◆ TASK REQUIREMENTS ◆
[1] Using the text on the pgn parsing library, answer these questions.
(a) What is the parser built using?
(b) Which command runs the behavioral tests?
(c) In what order do the TagPairs appear if printed or stringified?
[2] List every class that, under the "Games" heading of the text on the pgn parsing library, a game is structured into after parsing. Give the names only.

◆ EXTRACT ◆
A Python library for parsing pgn files into a python friendly format.

The parser is built using canopy, the rest is Python.

The PGN spec is based on (and thanks to) the spec at saremba.de.

Setup

Installing

Make sure you have python 3 installed.

pip install pgn_parser

Then import like so:

from pgn_parser import pgn, parser

Testing

The tests are written using pytest and behave, these must be installed first:

pip install pytest behave

For running unit tests:

pytest

For running behavioural tests:

behave

Building pip distributables

make build

Using

Parsing a pgn file

To parse a pgn, you just give the string to the parser.parse along with the Actions() which the parser uses to create python structures.

>>> from pgn_parser import parser, pgn

>>> game = parser.parse("1. e4 e5", actions=pgn.Actions())
>>> print(game.move(1))
1. e4 e5
>>> print(game.move(1).black.san)
e5

Games

After parsing a game, it will be structured into the following classes which are nested in eachother:

Game: Container for the whole game To get a specific move (5 here) from a game

game.move(5)

To retrieve the Movetext

game.movetext

To access the TagPairs

game.tag_pairs

To access the final score

game.score

Movetext: The container of all the moves, e.g "1. c4 c5 2. e4 e5" It is just a list so can be iterated over to retrieve the moves. Be warned, Movetext[0] will be the first move parsed, whether 1. or 31. so use Game.move() if you want a movenumber

Move: A move is a move number, optionally a white Ply and or a black Ply

Ply: Is the unit of moving, in standard algebraic notation (SAN), e.g. the black ply from "1.e4 e5" is e5

TagPairs: An ordered dictionary of all TagPair objects. These are ordered so it keeps the order read in, but will change to seven tag roster order if printed/stringified.

TagPairs

To store meta data about a game you do so in TagPairs

The header of a pgn file

["Site" "github.com"]

Is represented like so in python

game.tag_pairs["Site'] == "github.com"

Moves

Each move has a move number and two ply's, white and black. Each ply can be anything from empty to having comments, variations and nags.

moves = "1. e4 $1 {a comment} (1.d5)"

Is represented like so:

m1 = game.move(1)_

assert m1.white.san == "e4"
assert m1.white.comment == "a comment"
assert m1.white.nags[0] == "$1"
assert m1.white.variations[0].move(1).white.san == "d5"

If a ply is empty, then its san will be represented "".

Limitations

No support for RAV style variations No support for multiple games in one parse, must be single games Doesn't attempt to parse turn times as this is not in the original spec and I am not sure what to support.

◆ THE DATA ◆
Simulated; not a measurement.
{"material": "amorphous SiO₂/largely crystalline HfO₂ with an oxide layer of 50% Al and 50% In", "family": "dipole layers between amorphous silica and largely crystalline hafnia", "design": {"dopant": "Al", "codopant": "In", "share": 50}, "added_cations_1e14_per_cm2": {"Al": 3.63, "In": 3.63}, "method": "Learned potentials made this structure. NEP89 quenched the two films, and PET-MAD relaxed them, and then, with every mass set to 25 u, melted the middle of the stack at 5000 K, held it at 3200 K for 4.5 ps, cooled it to 1400 K in 9 ps and then to 100 K, and relaxed it. r²SCAN at 500 eV (PAW, Γ point, dipole correction) then relaxed it for up to 12 steps, towards 0.12 eV/Å. Atoms tagged 0 stayed where the potentials put them, and those tagged 2 moved as one body. The undoped stacks' and crystalline oxides' values were calculated beforehand in the DFT code, with the same PAW files. A threshold shift is the vacuum step of a blank, which is the same stack with a layer of HfO₂, less this stack's.", "check_against_measurements": "This method missed its check: for six elements, differences between mean shifts were 0.32 V off, where 0.25 was allowed and predicting no change gives 0.44. That supports a large change's direction, and not its size. The other quantities are unchecked. Measured with Al alone, in other stacks: +40 mV for each 10¹⁴/cm² (Suarez-Segovia et al., IEEE Electron Device Letters), and +0.12 V for 0.56 nm of its oxide (Zheng et al., IEEE Transactions on Electron Devices, 2022). No measured shift was compared for In.", "limits": "There is no silicon channel, gate metal or fixed charge, and the layer was put at the interface by hand. The potentials have no explicit long-range electrostatics. PET-MAD's energies favour large dipoles more than r²SCAN's do, so it probably exaggerates differences between layers. The slab's free faces can set its gap. The melt's height is fixed by an assumed volume for each oxide, which the added thickness mostly repeats.", "note": "This is one small glass. Its step scatters from glass to glass by 0.6 to 1.2 V, depending on the layer, so only the mean of many is a prediction. A state's shares are as the DFT code divides it among the atoms, and another division would give other shares.", "zero_of_the_shifts": "The blank only adds HfO₂ to HfO₂, which should shift nothing, yet its vacuum step lies 0.26 ± 0.05 V from that of the stack with no layer, for an unknown cause. So the zero of these shifts is unsure by about that much, and those from the blank were mostly more negative than the measured ones.", "threshold_shift_of_all_cells_V": {"mean": 0.037, "standard_error": 0.075, "cells": 128, "mean_from_the_stack_with_no_layer": 0.302}, "r2SCAN": {"vacuum_step_hafnia_less_silica_eV": -0.168, "slab_gap_eV": 2.758, "highest_filled_state_shares": {"O": 0.96, "Si": 0.0, "Hf": 0.04, "In": 0.0, "Al": 0.0}, "lowest_empty_state_shares": {"O": 0.55, "Si": 0.05, "Hf": 0.03, "In": 0.35, "Al": 0.01}, "threshold_shift_V": -1.687, "largest_force_left_eV_per_angstrom": 0.094, "dopants": {"Al": {"effective_coordination_number": 4.18, "oxygen_bond_angstrom": 1.796, "share_of_its_oxygens_on_Si": 0.31, "share_of_its_oxygens_on_Hf": 0.54}, "In": {"effective_coordination_number": 4.21, "oxygen_bond_angstrom": 2.102, "share_of_its_oxygens_on_Si": 0.53, "share_of_its_oxygens_on_Hf": 0.35}}, "Si_O_Si_bridges": 41, "oxygens_on_one_Si": 14, "O_O_bonds": 0}, "structure_from_the_learned_potentials": {"cell_angstrom": [10.5, 10.5, 29.0], "elements": "O O O O O O O O O O Si O O Si O Si O Si Si Si O O Si O Si Si O O O O O O O O O Si Si Si Si O O O O Si Si Si Si O O O O O O Si O Si Si Si O Si Si O O O Si O O O O O O O Hf O O Hf O O O Hf Hf O Hf O Hf Hf Hf Hf O Hf O O Hf O O O Hf Hf Hf O O O O O O O O O O O O Hf Hf O Hf Hf O O O Hf O O Hf O O O O O Hf O O O O O O Hf O O Hf O O O O Hf O O O In In In Al O O Al O O O O O In Al Al O O", "tags": "00000010100110011001011100111000000101111111001101010010101110101011111111121122221111221121212211222221111222121122121111112121212212212211222211111111111111111111", "positions_angstrom": [[5.554, 1.892, 6.381], [6.562, 4.452, 5.873], [10.26, 9.547, 7.818], [0.335, 1.472, 8.937], [4.855, 10.169, 7.745], [3.696, 0.195, 5.405], [7.435, 4.43, 14.952], [0.95, 10.071, 5.491], [8.725, 5.696, 11.878], [6.982, 8.707, 7.846], [5.445, 3.518, 6.675], [6.645, 6.618, 18.236], [4.79, 0.054, 13.583], [2.313, 3.588, 6.309], [0.058, 5.784, 8.084], [3.548, 7.096, 9.711], [2.661, 5.9, 12.497], [0.138, 5.9, 6.469], [1.889, 1.726, 8.541], [3.502, 7.297, 12.614], [4.656, 7.613, 8.65], [2.085, 7.171, 9.022], [9.236, 6.654, 13.156], [7.972, 3.828, 10.033], [2.177, 0.62, 5.865], [10.296, 10.442, 9.147], [6.38, 5.828, 10.131], [1.868, 10.102, 17.839], [0.598, 2.289, 11.807], [8.821, 9.131, 5.788], [3.919, 3.954, 6.217], [5.776, 3.847, 8.265], [0.394, 7.495, 6.12], [2.238, 0.575, 7.473], [6.264, 9.827, 5.605], [7.268, 3.395, 13.768], [7.304, 8.705, 6.233], [3.604, 0.973, 14.077], [0.783, 6.263, 9.406], [10.267, 7.798, 12.569], [8.666, 0.151, 9.546], [10.324, 10.337, 13.818], [3.512, 7.971, 11.116], [2.643, 4.912, 11.202], [7.601, 5.665, 6.315], [6.919, 4.729, 9.069], [2.151, 2.024, 11.544], [2.845, 0.101, 15.391], [7.612, 5.646, 7.937], [3.744, 5.543, 10.167], [9.173, 5.46, 5.868], [2.588, 1.031, 12.785], [2.057, 3.175, 7.856], [10.387, 9.056, 6.276], [0.31, 9.626, 10.486], [5.102, 0.3, 6.261], [7.576, 10.031, 10.592], [5.566, 8.991, 8.611], [1.215, 5.06, 10.416], [3.126, 0.271, 17.074], [8.132, 4.165, 11.602], [7.103, 7.134, 5.778], [5.008, 7.065, 13.114], [1.957, 2.213, 5.442], [9.925, 8.384, 11.072], [1.336, 4.87, 5.959], [6.096, 9.534, 10.041], [8.304, 8.617, 11.088], [2.985, 3.433, 11.677], [10.162, 7.164, 10.081], [2.589, 1.546, 10.013], [7.267, 0.421, 11.868], [6.464, 5.442, 16.363], [0.918, 7.907, 16.137], [4.694, 7.154, 19.866], [1.39, 7.209, 22.063], [4.573, 4.4, 19.892], [10.006, 5.766, 14.194], [8.389, 5.844, 23.539], [10.14, 4.544, 23.168], [4.892, 1.96, 22.066], [4.892, 5.841, 23.535], [10.026, 5.255, 19.561], [8.382, 4.23, 19.743], [2.873, 3.635, 15.994], [8.415, 7.936, 18.206], [6.638, 9.793, 23.165], [6.642, 4.548, 23.166], [10.202, 1.545, 17.721], [6.62, 0.749, 19.173], [6.638, 8.32, 21.773], [1.475, 1.79, 19.929], [1.389, 1.958, 22.067], [1.584, 7.24, 19.873], [1.388, 8.649, 23.588], [8.388, 0.591, 23.542], [1.196, 8.26, 18.177], [10.282, 0.71, 19.398], [10.138, 9.795, 23.166], [3.141, 3.07, 21.782], [10.14, 3.07, 21.78], [8.387, 8.65, 23.585], [4.893, 3.401, 23.592], [1.439, 4.56, 19.762], [8.571, 6.908, 19.963], [3.062, 4.283, 17.917], [4.907, 1.748, 19.8], [4.886, 0.591, 23.538], [10.14, 8.32, 21.776], [3.14, 8.322, 21.776], [6.56, 2.036, 14.032], [8.389, 7.208, 22.061], [3.079, 5.807, 19.428], [1.872, 5.424, 15.708], [4.889, 7.209, 22.061], [3.141, 4.544, 23.168], [10.025, 9.24, 18.878], [1.39, 5.84, 23.536], [8.699, 3.172, 12.805], [6.554, 4.999, 19.555], [8.399, 9.272, 16.616], [3.8, 2.433, 14.694], [5.177, 8.159, 18.156], [7.227, 9.958, 14.662], [8.391, 3.401, 23.592], [10.222, 6.734, 18.048], [10.137, 5.792, 21.58], [8.28, 6.812, 16.274], [8.39, 1.958, 22.068], [6.393, 4.134, 17.765], [1.389, 3.398, 23.595], [3.132, 0.543, 21.581], [8.402, 1.358, 19.893], [3.14, 5.793, 21.582], [10.135, 0.542, 21.582], [3.196, 2.79, 19.323], [4.889, 8.649, 23.589], [6.637, 0.543, 21.582], [10.437, 5.942, 16.106], [7.028, 1.076, 17.34], [1.387, 0.59, 23.54], [6.641, 5.793, 21.578], [6.642, 3.071, 21.778], [3.138, 9.796, 23.166], [7.826, 7.336, 13.67], [9.972, 4.336, 17.183], [8.987, 1.843, 15.374], [10.391, 1.862, 13.688], [1.216, 9.234, 14.572], [3.478, 6.837, 15.609], [6.464, 0.416, 13.407], [1.016, 2.819, 15.388], [3.215, 7.305, 17.711], [7.444, 8.275, 15.339], [4.557, 5.078, 15.701], [2.83, 8.031, 13.931], [4.438, 9.979, 17.597], [5.731, 7.648, 16.098], [3.159, 1.868, 17.403], [6.563, 6.579, 11.978], [7.99, 0.455, 16.015], [10.093, 2.71, 16.491], [6.673, 4.286, 12.426], [6.778, 9.204, 18.908]]}, "structure_after_r2SCAN": {"cell_angstrom": [10.5, 10.5, 29.0], "elements": "O O O O O O O O O O Si O O Si O Si O Si Si Si O O Si O Si Si O O O O O O O O O Si Si Si Si O O O O Si Si Si Si O O O O O O Si O Si Si Si O Si Si O O O Si O O O O O O O Hf O O Hf O O O Hf Hf O Hf O Hf Hf Hf Hf O Hf O O Hf O O O Hf Hf Hf O O O O O O O O O O O O Hf Hf O Hf Hf O O O Hf O O Hf O O O O O Hf O O O O O O Hf O O Hf O O O O Hf O O O In In In Al O O Al O O O O O In Al Al O O", "tags": "00000010100110011001011100111000000101111111001101010010101110101011111111121122221111221121212211222221111222121122121111112121212212212211222211111111111111111111", "positions_angstrom": [[5.554, 1.892, 6.381], [6.562, 4.452, 5.873], [10.26, 9.547, 7.818], [0.335, 1.472, 8.937], [4.855, 10.169, 7.745], [3.696, 0.195, 5.405], [7.827, 4.37, 14.792], [0.95, 10.071, 5.491], [8.889, 5.59, 11.753], [6.982, 8.707, 7.846], [5.445, 3.518, 6.675], [6.983, 6.544, 18.005], [4.96, -0.026, 13.468], [2.313, 3.588, 6.309], [0.058, 5.784, 8.084], [3.519, 7.115, 9.664], [2.742, 5.91, 12.439], [0.138, 5.9, 6.469], [1.889, 1.726, 8.541], [3.582, 7.307, 12.526], [4.656, 7.613, 8.65], [2.052, 7.23, 8.993], [9.436, 6.506, 13.035], [8.006, 3.789, 9.935], [2.177, 0.62, 5.865], [10.296, 10.442, 9.147], [6.382, 5.797, 10.145], [2.186, 10.024, 17.721], [0.73, 2.252, 11.669], [8.821, 9.131, 5.788], [3.919, 3.954, 6.217], [5.776, 3.847, 8.265], [0.394, 7.495, 6.12], [2.238, 0.575, 7.473], [6.264, 9.827, 5.605], [7.499, 3.303, 13.679], [7.304, 8.705, 6.233], [3.782, 0.918, 13.937], [0.756, 6.323, 9.395], [10.386, 7.731, 12.482], [8.665, 0.135, 9.492], [10.51, 10.297, 13.62], [3.532, 7.998, 11.054], [2.654, 4.937, 11.144], [7.601, 5.665, 6.315], [6.919, 4.729, 9.069], [2.289, 2.014, 11.452], [3.016, 0.082, 15.245], [7.612, 5.646, 7.937], [3.711, 5.555, 10.064], [9.173, 5.46, 5.868], [2.754, 1.007, 12.659], [2.057, 3.175, 7.856], [10.387, 9.056, 6.276], [0.335, 9.663, 10.487], [5.102, 0.3, 6.261], [7.59, 10.045, 10.562], [5.566, 8.991, 8.611], [1.193, 5.143, 10.432], [3.409, 0.206, 16.904], [8.256, 4.08, 11.497], [7.103, 7.134, 5.778], [5.083, 7.025, 13.032], [1.957, 2.213, 5.442], [9.949, 8.421, 11.065], [1.336, 4.87, 5.959], [6.116, 9.516, 10.036], [8.338, 8.676, 11.144], [3.046, 3.458, 11.576], [10.112, 7.251, 9.994], [2.694, 1.519, 9.935], [7.302, 0.519, 11.771], [6.814, 5.38, 16.169], [1.162, 7.834, 15.974], [5.073, 7.112, 19.627], [1.818, 7.078, 21.817], [5.022, 4.337, 19.649], [10.28, 5.621, 14.012], [8.817, 5.713, 23.293], [10.568, 4.413, 22.922], [5.32, 1.829, 21.82], [5.32, 5.71, 23.29], [10.457, 5.101, 19.326], [8.811, 4.089, 19.519], [3.197, 3.599, 15.8], [8.789, 7.85, 18.006], [7.066, 9.662, 22.919], [7.07, 4.417, 22.92], [10.553, 1.385, 17.461], [7.039, 0.669, 18.992], [7.066, 8.19, 21.528], [1.885, 1.686, 19.682], [1.817, 1.828, 21.822], [1.987, 7.112, 19.653], [1.816, 8.518, 23.342], [8.816, 0.46, 23.297], [1.562, 8.138, 17.992], [10.722, 0.582, 19.154], [10.566, 9.664, 22.92], [3.569, 2.939, 21.536], [10.568, 2.94, 21.534], [8.815, 8.519, 23.34], [5.321, 3.27, 23.347], [1.897, 4.429, 19.53], [8.922, 6.732, 19.706], [3.504, 4.223, 17.687], [5.316, 1.66, 19.569], [5.314, 0.46, 23.292], [10.568, 8.189, 21.53], [3.568, 8.191, 21.53], [6.752, 1.988, 14.036], [8.817, 7.078, 21.815], [3.517, 5.716, 19.199], [2.221, 5.394, 15.506], [5.317, 7.078, 21.816], [3.569, 4.413, 22.922], [10.382, 9.109, 18.684], [1.818, 5.709, 23.291], [8.845, 3.042, 12.631], [7.013, 4.92, 19.326], [8.777, 9.204, 16.383], [4.061, 2.387, 14.484], [5.537, 8.114, 17.934], [7.49, 9.898, 14.493], [8.818, 3.27, 23.347], [10.618, 6.616, 17.862], [10.565, 5.661, 21.335], [8.66, 6.744, 16.094], [8.818, 1.827, 21.822], [6.828, 4.054, 17.531], [1.817, 3.267, 23.35], [3.56, 0.412, 21.336], [8.844, 1.241, 19.654], [3.568, 5.662, 21.336], [10.563, 0.411, 21.337], [3.599, 2.723, 19.117], [5.317, 8.518, 23.343], [7.065, 0.412, 21.336], [10.774, 5.841, 15.917], [7.382, 0.987, 17.152], [1.815, 0.459, 23.294], [7.069, 5.662, 21.332], [7.07, 2.94, 21.533], [3.566, 9.665, 22.92], [8.022, 7.184, 13.572], [10.367, 4.243, 17.05], [9.263, 1.813, 15.204], [10.615, 1.829, 13.554], [1.355, 9.218, 14.49], [3.847, 6.794, 15.381], [6.619, 0.397, 13.355], [1.301, 2.795, 15.196], [3.573, 7.231, 17.468], [7.753, 8.221, 15.18], [4.918, 5.02, 15.468], [2.976, 8.058, 13.838], [4.741, 9.894, 17.315], [6.097, 7.599, 15.893], [3.474, 1.801, 17.205], [6.685, 6.487, 11.99], [8.324, 0.379, 15.826], [10.408, 2.63, 16.326], [6.831, 4.216, 12.379], [7.155, 9.125, 18.676]]}, "run_times": ["melt and quench of 2 cells with the learned potential PET-MAD, 64 runs (164 atoms): 1,983 to 5,738 s each on 4 vCPUs (AMD EPYC, Intel Xeon).", "r²SCAN relaxation, 128 runs (164 atoms): 97 to 1,461 s each on 16 vCPUs (AMD EPYC, Intel Xeon).", "HSE06 single point, 4 runs (164 atoms): 412 to 609 s each on 16 vCPUs (AMD EPYC)."]}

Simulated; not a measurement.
{"formula": "Ni2Rh2Ir", "space_group": "R-3m", "property": "magnetocrystalline anisotropy and orbital moments", "method": {"name": "r²SCAN with spin–orbit coupling, by second variation with a local stand-in for r²SCAN's exchange–correlation kernel in the spins' response", "program": "dft", "known_error": "On 20 ferromagnetic metals in our tests, given their measured structures and orders, it had the measured easy direction for 15 and the anisotropy constant within a factor of two for 10, but another order can reverse its sign."}, "notes": ["Orbital moments are means over a site's atoms, within atomic spheres, in second variation, and positive where parallel to the atom's spin.", "With so heavy an element, second variation can be a third off a self-consistent result.", "The finest k-mesh has 10,800 points, with 80 empty bands and a smearing of 0.1 eV.", "The anisotropy is for 0 K, and includes the dipolar energy. We haven't tested the orbital moments against measurements.", "The remaining notes are on the crystal's structure and ground state.", "r²SCAN can give a metal moments that are too large, or that the real one lacks, and can choose the wrong order."], "caution": "Some of these results are doubtful; see the notes after them.", "values": {"anisotropy_constant_MJ_per_m3": 0.39, "anisotropy_energy_meV_per_magnetic_atom": 0.078, "easy_axis": "c", "direction_is_clear_of_the_k_point_error": true, "orbital_moments_μB": {"spins along c": {"Ni": 0.066, "Rh": 0.012}, "spins along a": {"Ni": 0.061, "Rh": 0.015}}}, "structure": {"cell": {"a": 2.652, "c": 31.576}, "sites": [["Ni", "6c", 0, 0, 0.197], ["Rh", "6c", 0, 0, 0.4038], ["Ir", "3a", 0, 0, 0]], "relaxed_in": "r²SCAN", "starting_structure": "a calculated one from the Alexandria database"}, "ground_state": {"method": "r²SCAN", "program": "dft", "energy_above_hull_meV_per_atom": 71, "magnetic_order": "antiferromagnetic", "kind_of_order_is_decided_in_this_method": false}, "notes_on_the_results": {"notes": ["In the calculated order, spins are parallel out to 8.33 Å, and opposed in 1/3 of the Ni–Ni pairs at 8.74 Å and in all at 9.14 Å. The real crystal's pattern can be another.", "Spin–orbit coupling is added to the collinear state by second variation. In r²SCAN the spin moments within atomic spheres are Ni ±0.92, Rh ±0.35 μB. The magnetic atoms are taken to be those of Ni.", "The easy axis is c. Spins at right angles to it, along a, cost 0.078 meV per magnetic atom more, so K = 0.390 MJ/m³, to within about 0.072 from the k-points and their smearing.", "In meV per magnetic atom, the energy along a less that along c is made of +0.109 from spin–orbit coupling in second variation and −0.031 from the dipolar fields of every atom's moment (without a sample's shape). Half the change in each element's spin–orbit energy is Ni +0.026, Rh +0.067, Ir −0.028. That splits what two elements cause together equally between them, and would add up to the first part if second order were exact. Here the shares add up to +0.065, which is far from it, so they are at best a rough guide to which element causes the anisotropy.", "The remaining notes are on the crystal's structure and ground state.", "The magnetic order is undecided, since the lowest states are too close to rank with confidence."]}, "run_times": {"this_property": ["r²SCAN single point with force-theorem magnetic anisotropy, 3 runs (10 atoms, 400 k-points, spin-polarised): from 45 s to 5.4 min (10,800-point k-mesh for the non-self-consistent bands) on 16 vCPUs, summing to 7.0 min.", "pymatgen, Ewald sums of magnetic dipoles: 1 s on 4 vCPUs (Intel Xeon).", "Together these used 1.9 vCPU-hours."]}}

◆ TASK ANSWERS ◆
[1]
(a) Canopy
(b) behave
(c) Seven tag roster order

[2]
- Game
- Movetext
- Move
- Ply
- TagPairs